At a very basic level, a core value is simply something a person finds fundamentally important to who they are and their sense of self. We say these values are at your “core” because they are the underlying engine driving almost everything in your life, including:
- what your interests are
- what gives you passion
- what abilities and skills you choose to develop
- what you decide to study in school
- what career path you end up taking
- who you choose to spend your time with
Looking at that list, your core values are essentially the filters that make you say yes to certain things in life and no to others. Every human being has core values, because we all ultimately make our life decisions based on… something.
Unfortunately, only a relatively small percentage of people can actually articulate what those values are. When a person can’t name the principles driving them, their decisions often appear to be based purely on fleeting emotion, instinct, or just “going with their gut.” They are still relying on their core values to make choices, they just can’t explain those choices to an external observer using language.
Experiment: Individual Contributors vs. Leaders
In corporate speak, an Individual Contributor (IC) is a person with no supervising/managing responsibilities over other employees.
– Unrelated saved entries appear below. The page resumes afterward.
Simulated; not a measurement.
{"formula": "CoSbS3", "space_group": "Pnma", "property": "point defect", "of": {"defect": "interstitial Sb"}, "method": {"name": "r²SCAN supercell at one k-point, searched from several starting structures in PBEsol, corrected for its size, and set against HSE06's band edges", "program": "VASP 6.6.1, with our DFT code for the band edges and the permittivity, and pydefect 0.10.1 for the correction"}, "notes": ["Charges from +3 to −1 were calculated, in a supercell of 80 atoms whose images lie 11.1 Å apart. There, at one mean-value k-point, away from Γ, VASP relaxed 19 defect structures with PBEsol, and then, with r²SCAN, the best at each charge that the defect held. A relaxation stops, often at its first step in the second functional, once it is predicted to gain under 4 meV more in the first or 8 meV in the second, and that gain is counted. One that runs out of steps may have up to 50 meV left. The size correction (after Kumagai and Oba) uses a static permittivity of 19 to 62 by axis."], "caution": "Some of these results are doubtful; see the notes after them.", "values": {"host_band_gap_eV": 1.05, "stable_charges": [3, -1], "further_charges_may_be_stable": true, "transition_levels": [{"charges": "+3/-1", "above_valence_band_eV": 0.73, "below_conduction_band_eV": 0.32}], "formation_energy_with_fermi_level_at_valence_band_top_eV": {"+3": 1.44, "0": 3.76, "-1": 4.38}, "formation_energy_with_fermi_level_in_mid_gap_eV": 3.02, "growth_for_these_energies": {"favours_the_defect": "most", "chemical_potentials_from_elements_at_0_K_eV": {"Sb": -0.49}, "in_equilibrium_with": ["the phases into which the crystal would decompose, in its place", "solid CoS₂ from the Materials Project", "solid Co₃S₄ from the Materials Project", "solid Sb₂S₃ from the Materials Project"]}, "capture_of_a_carrier": {"charge_before": -1, "captures": "hole", "zero_phonon_line_eV": 0.61, "relaxation_energy_eV": 0.17, "mean_phonon_energy_meV": 18, "huang_rhys_factor": 9.1, "classical_barrier_to_nonradiative_capture_eV": 0.3, "emission_peak_if_radiative_eV": 0.45, "emission_width_at_300_K_eV": 0.22}}, "structure": {"cell": {"a": 8.502, "b": 3.537, "c": 12.551}, "sites": [["Co", "4c", 0.1565, 0.25, 0.0463], ["Sb", "4c", 0.0191, 0.25, 0.6653], ["S", "4c", 0.1831, 0.25, 0.4925], ["S", "4c", 0.2813, 0.25, 0.2067], ["S", "4c", 0.4991, 0.25, 0.5969]], "relaxed_in": "r²SCAN", "starting_structure": "a calculated one from the Alexandria database"}, "ground_state": {"method": "r²SCAN", "program": "our DFT code", "energy_above_hull_meV_per_atom": 36, "magnetic_order": "none"}, "notes_on_the_results": {"notes": ["Aligned by the mean electrostatic potential, HSE06's valence-band top lies 0.39 eV below r²SCAN's, and its conduction-band bottom 0.20 eV above r²SCAN's, whose gap is 0.46 eV with the supercell's settings. These values leave out spin–orbit coupling, which hardly changes the ground state's gap. Unless it is said below, a deep level stays put while those edges move, so its depth changes by that edge's shift.", "The level (+3/−1) takes more than one electron at once (negative U), and there the charge +2 lies 0.20 eV higher by a hydrogen-like estimate, +1 lies 0.47 eV higher by a hydrogen-like estimate and 0 lies 0.12 eV higher.", "At a charge of +3, it has 5 S at 2.50 to 2.73 Å, 1 Co at 2.82 Å and 1 Sb at 2.90 Å. At a charge of −1, it has 3 Co at 2.47 to 2.51 Å, and one S atom has moved 3.1 Å away from it.", "These energies put the crystal 36 meV per atom above its competing phases of other formulas, so it is taken as level with them, which narrows the chemical potentials' range or fixes them. From its element at 0 K, whatever else that would form, it costs 0.49 eV less.", "At a charge of −1 the defect can capture a hole from the valence-band top, which frees 0.61 eV. The atoms then move, by 2.5 amu^½ Å in mass-weighted distance, and give 0.17 eV to phonons, so the emission peaks at 0.45 eV. Of that relaxation, 0.05 eV is the correction for the cell's size, mostly for the ions' polarisation beyond it. The motion and its forces are only those within the cell. By the forces that set off that motion, the phonons' mean energy is 18 meV, and so the Huang–Rhys factor is 9.1. That makes the band 0.13 eV wide at half its height in the cold, and 0.22 eV at 300 K. The two states' parabolas cross 0.30 eV up, which is the classical barrier to capture without light. Any error in HSE06's gap passes into these energies. This capture is at the level (0/−1), 0.61 eV above the valence-band top and 0.44 eV below the conduction-band bottom. That isn't among the levels above, since the state at a charge of 0 misses being stable by 0.12 eV where it comes nearest. In that state, with one unpaired electron and 48% of the atoms' spin on one Co, it has 3 Co at 2.47 to 2.65 Å and 1 S at 2.81 Å, and one S atom has moved 3.0 Å away from it. Stiff modes rule the phonons' mean energy, so the Huang–Rhys factor is a lower bound. In our tests in GaN, this method's emission peaks were 0.15 to 0.9 eV too low.", "The search stops at a charge of +3, though the defect has more electrons to lose. So a level may be missing, and the formation energy too high where the Fermi level is low.", "Each charge's spin was chosen at a k-point that splits degenerate levels, and in PBEsol unless another came close there, so a higher one may be the true one. Only its likeliest places were calculated, so a lower one may have been missed. At a charge of −1 it has pushed one S so far that it may have taken that atom's site, and left that atom as the interstitial. The two may then cost less apart. Only the nearest neighbours are listed, so longer bonds may be left out. HSE06 may make the gap of a non-magnetic compound of Co far too wide, as it does pyrite's by over 1 eV, so levels may lie nearer one edge or both than is given. The edges' error also passes into the formation energies of charged states, and of those with a shallow or localised carrier.", "The remaining notes are on the crystal's structure and ground state.", "In r²SCAN, a gap as narrow as this crystal's is often half the real one, or less."], "on_the_method": {"known_error": "This sort of defect wasn't checked systematically, but donors' levels deeper than 0.1 eV were 0.4 eV from measured ones on average, and anion vacancies' 0.6 eV; formation energies were 0.5 eV off for Schottky and Frenkel pairs, nearly all in halides, and a like calculation of neutral oxygen vacancies was 0.8 eV off."}}, "run_times": {"this_property": ["Our DFT code, r²SCAN single point (20 atoms, 32 k-points): 16 s on 4 vCPUs (Intel Xeon).", "Our DFT code, r²SCAN single point (20 atoms, 165 k-points): 17 s on 16 vCPUs (Intel Xeon).", "Our DFT code, HSE06 single point with band energies (20 atoms, 48 k-points, bands at 5 k-points): 94 s on 32 vCPUs (AMD EPYC).", "Our DFT code, r²SCAN single point with band energies (20 atoms, 64 k-points, bands at 4 k-points): 33 s on 4 vCPUs (Intel Xeon).", "Our DFT code, r²SCAN DFPT Γ-point phonons, permittivity and Born charges with their ground state (20 atoms, 60 k-points, further k-points of its own for the field's response): 5.7 min on 16 vCPUs (Intel Xeon).", "Our DFT code, r²SCAN DFPT Γ-point phonons with their ground state (20 atoms, 240 k-points): 4.7 min on 16 vCPUs (Intel Xeon).", "pydefect, finite-size charge corrections, 21 runs: 2 to 4 s each on 4 vCPUs, summing to 54 s.", "Its runs, timed or not, include those on the perfect crystal, and any on an element, but not those behind its hull of competing phases."]}}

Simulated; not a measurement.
{"formula": "MgMnAu2", "space_group": "P4/mmm", "property": "relaxed structure and formation energy", "method": {"name": "r²SCAN", "program": "our DFT code", "known_error": "On magnetic metals in our tests, it missed measured formation enthalpies by 0.08 eV per atom and volumes by 2% on average. Its competing phases and elements may have used any of our builds. Put on one zero, their energies agreed within 0.13 meV per atom in nine of ten, but about one magnetic run in fifty ended in another state."}, "notes": ["A learned potential took the relaxation's first steps, and DFT finished it. No distortion of lower symmetry was looked for, except any that an order of spins or orbitals brings, so the crystal may be unstable against one.", "The values with spin–orbit coupling rest on a further run, with no atom moved and the spins started along c. All the others leave it out. In our tests on six compounds, our DFT code and VASP differed by 0.01 eV per atom on average in the coupling's effect on the formation energy.", "The hull is built from a list of measured and predicted phases of these elements, in the same method. Most of those were relaxed by a learned potential and then loosely by DFT, which in a few left the potential's cell as it was.", "In our tests the cohesive energies of 22 transition metals missed by 0.4 eV per atom on average, and a compound carries its elements' errors in proportion.", "The states at the Fermi level are averaged over about 0.1 eV.", "The formation energy is relative to hcp Mg, antiferromagnetic δ-Mn (lower in r²SCAN than its usual form) and fcc Au.", "r²SCAN can give a metal moments that are too large, or that the real one lacks, and can choose the wrong order."], "values": {"formation_energy_eV_per_atom": -0.482, "energy_above_hull_meV_per_atom": 0, "cohesive_energy_eV_per_atom": 3.43, "band_gap_eV": 0.0, "states_at_fermi_level_per_eV_per_atom": 0.29, "unenhanced_sommerfeld_coefficient_mJ_per_K2_per_mol_of_atoms": 0.69, "density_g_per_cm3": 11.65, "volume_Å3_per_atom": 16.87, "magnetic_order": "antiferromagnetic", "kind_of_order_is_decided_in_this_method": true, "net_moment_μB_per_formula_unit": 0.0, "formation_energy_with_spin_orbit_eV_per_atom": -0.496, "band_gap_with_spin_orbit_eV": 0.0, "states_at_fermi_level_with_spin_orbit_per_eV_per_atom": 0.29, "dimensions_of_bonding": 3, "is_polar": false, "nearest_neighbours_Å": {"Mg–Au": 2.8, "Mn–Au": 2.8}, "neighbours": {"Mg": "8 Au at 2.80 Å and 4 Mn at 3.18 Å", "Mn": "8 Au at 2.80 Å and 4 Mg at 3.18 Å", "Au": "4 Mg at 2.80 Å, 4 Mn at 2.80 Å and 4 Au at 3.18 Å"}, "shortest_distances_of_other_pairs_Å": {"Mg–Mg": 3.33, "Mn–Mn": 3.33}, "lowest_mixture_of_other_formulas": [{"formula": "MgAu", "space_group": "Pm-3m", "share_of_atoms": 0.5, "formation_energy_eV_per_atom": -0.61, "structure_is_from": "the Materials Project"}, {"formula": "MnAu", "space_group": "P4/mmm", "share_of_atoms": 0.5, "formation_energy_eV_per_atom": -0.345, "structure_is_from": "the Materials Project"}], "energy_above_that_mixture_meV_per_atom": -5}, "structure": {"cell": {"a": 4.502, "c": 3.328}, "sites": [["Mg", "1a", 0, 0, 0], ["Mn", "1c", 0.5, 0.5, 0], ["Au", "2e", 0, 0.5, 0.5]], "relaxed_in": "r²SCAN", "before_relaxation": {"source": "a calculated one from the Alexandria database", "space_group": "P4/mmm", "cell": {"a": 4.604, "c": 3.245}, "sites": [["Mg", "1a", 0, 0, 0], ["Mn", "1c", 0.5, 0.5, 0], ["Au", "2e", 0, 0.5, 0.5]]}}, "notes_on_the_results": {"notes": ["Another structure of this formula, one built by analogy with a form of MnAu₂Zn, in space group Fm-3m, lies 27 meV per atom above the crystal."]}, "run_times": {"relaxation_and_ground_state": ["The learned potential PET-OMat, first guess at the structure, which DFT may not use (4 atoms): 12 s on 4 vCPUs (AMD EPYC).", "Our DFT code, r²SCAN single point, 11 runs (spin-polarised): from 6 s (4 atoms, 175 k-points) to 47 s (16 atoms, 128 k-points, light settings) on 4 vCPUs (Intel Xeon), summing to 3.4 min.", "Our DFT code, r²SCAN single point (16 atoms, 128 k-points, spin-polarised, light settings): 12 s on 16 vCPUs (Intel Xeon).", "Our DFT code, r²SCAN relaxation (4 atoms, 512 k-points, spin-polarised, 6 steps): 17 s on 4 vCPUs (Intel Xeon).", "Our DFT code, r²SCAN relaxation, 2 runs (spin-polarised): 19 s (8 atoms, 256 k-points, 6 steps) and 29 s (4 atoms, 3,146 k-points, 8 steps) on 16 vCPUs (Intel Xeon).", "Our DFT code, r²SCAN single point with band energies (8 atoms, 648 k-points, bands at 165 k-points, spin-polarised): 15 s on 16 vCPUs (Intel Xeon).", "Our DFT code, r²SCAN single point with density of states (8 atoms, 225 k-points, 1,800-point k-mesh for the density of states, spin-polarised): 7 s on 16 vCPUs (AMD EPYC).", "Our DFT code, r²SCAN+SOC single point with density of states (8 atoms, 225 k-points, 1,800-point k-mesh for the density of states): 52 s on 16 vCPUs (Intel Xeon).", "Together these used 51 vCPU-minutes."]}}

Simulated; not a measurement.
{"formula": "LaCu9Al2", "space_group": "I4_1/amd", "property": "relaxed structure and formation energy", "method": {"name": "r²SCAN", "program": "dft", "known_error": "On alloys and other crystals with few anions or none in our tests, it missed measured formation enthalpies by 0.05 eV per atom and volumes by 1.5% on average. Its competing phases and elements may have used any of our builds. Put on one zero, their energies agreed within 0.13 meV per atom in nine of ten, but about one magnetic run in fifty ended in another state."}, "notes": ["A learned potential took the relaxation's first steps, and DFT finished it. No distortion of lower symmetry was looked for, except any that an order of spins or orbitals brings, so the crystal may be unstable against one.", "The hull is built from a list of measured and predicted phases of these elements, in the same method. Most of those were relaxed by a learned potential and then loosely by DFT, which in a few left the potential's cell as it was.", "In our tests the cohesive energies of 22 transition metals missed by 0.4 eV per atom on average, and a compound carries its elements' errors in proportion.", "The states at the Fermi level are averaged over about 0.1 eV.", "A label such as Cu1 counts that element's sites, in the structure's order.", "The formation energy is relative to double hcp La, fcc Cu and fcc Al.", "Our list of phases has no other structure of this formula, so none was compared."], "values": {"formation_energy_eV_per_atom": -0.195, "energy_above_hull_meV_per_atom": 33, "cohesive_energy_eV_per_atom": 4.04, "band_gap_eV": 0.0, "states_at_fermi_level_per_eV_per_atom": 0.5, "unenhanced_sommerfeld_coefficient_mJ_per_K2_per_mol_of_atoms": 1.18, "density_g_per_cm3": 7.49, "volume_Å3_per_atom": 14.12, "magnetic_order": "none", "dimensions_of_bonding": 3, "is_polar": false, "nearest_neighbours_Å": {"Cu–Al": 2.47, "La–Cu": 3.21}, "neighbours": {"La": "18 Cu (8 at 3.21, 8 at 3.23 and 2 at 3.31 Å) and 4 Al at 3.54 Å", "Cu1": "4 Al at 2.66 Å, 8 Cu at 2.76 Å and 2 La at 3.31 Å", "Cu2": "2 Al at 2.47 and 2.50 Å, 8 Cu at 2.51 to 2.79 Å and 2 La at 3.21 and 3.23 Å", "Al": "10 Cu (4 at 2.47, 4 at 2.50 and 2 at 2.66 Å) and 2 La at 3.54 Å"}, "shortest_distances_of_other_pairs_Å": {"Al–Al": 3.94}, "lowest_mixture_of_other_formulas": [{"formula": "LaCu9Al4", "space_group": "I4/mcm", "share_of_atoms": 0.583, "formation_energy_eV_per_atom": -0.324, "structure_is_by_analogy": true}, {"formula": "LaCu13", "space_group": "Fm-3c", "share_of_atoms": 0.292, "formation_energy_eV_per_atom": -0.077, "structure_is_from": "the Materials Project"}, {"formula": "LaCu5", "space_group": "P6/mmm", "share_of_atoms": 0.125, "formation_energy_eV_per_atom": -0.137, "structure_is_from": "the Materials Project"}], "energy_above_that_mixture_meV_per_atom": 33}, "structure": {"origin_choice": 2, "cell": {"a": 10.116, "c": 6.624}, "sites": [["La", "4a", 0, 0.75, 0.125], ["Cu", "4b", 0, 0.25, 0.375], ["Cu", "32i", 0.1241, 0.041, 0.1855], ["Al", "8d", 0, 0, 0.5]], "relaxed_in": "r²SCAN", "before_relaxation": {"source": "a calculated one from the Alexandria database", "space_group": "I4_1/amd", "origin_choice": 2, "cell": {"a": 10.235, "c": 6.667}, "sites": [["La", "4a", 0, 0.75, 0.125], ["Cu", "4b", 0, 0.25, 0.375], ["Cu", "32i", 0.1234, 0.0416, 0.1848], ["Al", "8d", 0, 0, 0.5]]}}, "notes_on_the_results": {"notes": ["The relaxed crystal is itself among the listed phases, one built by analogy with a form of NdCu₉Al₂.", "No lower state came from starting with parallel spins."]}, "run_times": {"relaxation_and_ground_state": ["The learned potential PET-MAD, first guess at the structure, which DFT may not use (24 atoms): 15 s on 4 vCPUs (Intel Xeon).", "r²SCAN single point, 2 runs (24 atoms): 32 s (96 k-points, light settings) and 38 s (32 k-points, spin-polarised) on 4 vCPUs (Intel Xeon).", "r²SCAN single point, 3 runs (24 atoms): from 14 s to 27 s (both of those: 96 k-points, spin-polarised, light settings) on 16 vCPUs (Intel Xeon), summing to 59 s.", "r²SCAN relaxation, 2 runs (24 atoms, 4 steps): 12 s (108 k-points) and 31 s (256 k-points) on 16 vCPUs (Intel Xeon).", "r²SCAN single point with band energies (24 atoms, 160 k-points, bands at 81 k-points): 26 s on 16 vCPUs (Intel Xeon).", "Together these used 40 vCPU-minutes."]}}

Leaders (aka managers) are those who lead (or at a minimum have supervising responsibility over) others.
This is just an anecdotal story. I’m not claiming to be scientific here in anyway.
A while ago, I made a post in two different Slack communities polling respondents to select one of three options:
- I believe core values are important and I know what mine are
- I believe core values are important but haven’t found mine yet
- Core values is a waste of time
First Slack was a global community primarily consisting of tech leaders (i.e. managers, directors and above - it even had “leadership” in its name). I don’t remember exact results but I want to say it was something like: 70%/20%/10% - majority responded saying they know and can articulate their personal core values.
Second Slack was a local developer community (RocDev) consisting primarily of those who identify as engineers and the responses were drastically different (again, not exact results): 0%/10%/90% - majority responded saying it was a waste of time.
My Own Journey
As part of my own leadership journey I very much went through all three phases, starting with the belief that core values was just corporate fluff that companies would splatter on some walls and powerpoint slide decks, then realizing that there’s something to them and ultimately taking over half a year to chipping away at the exercise until I discovered mine, which I haven’t changed since 2018.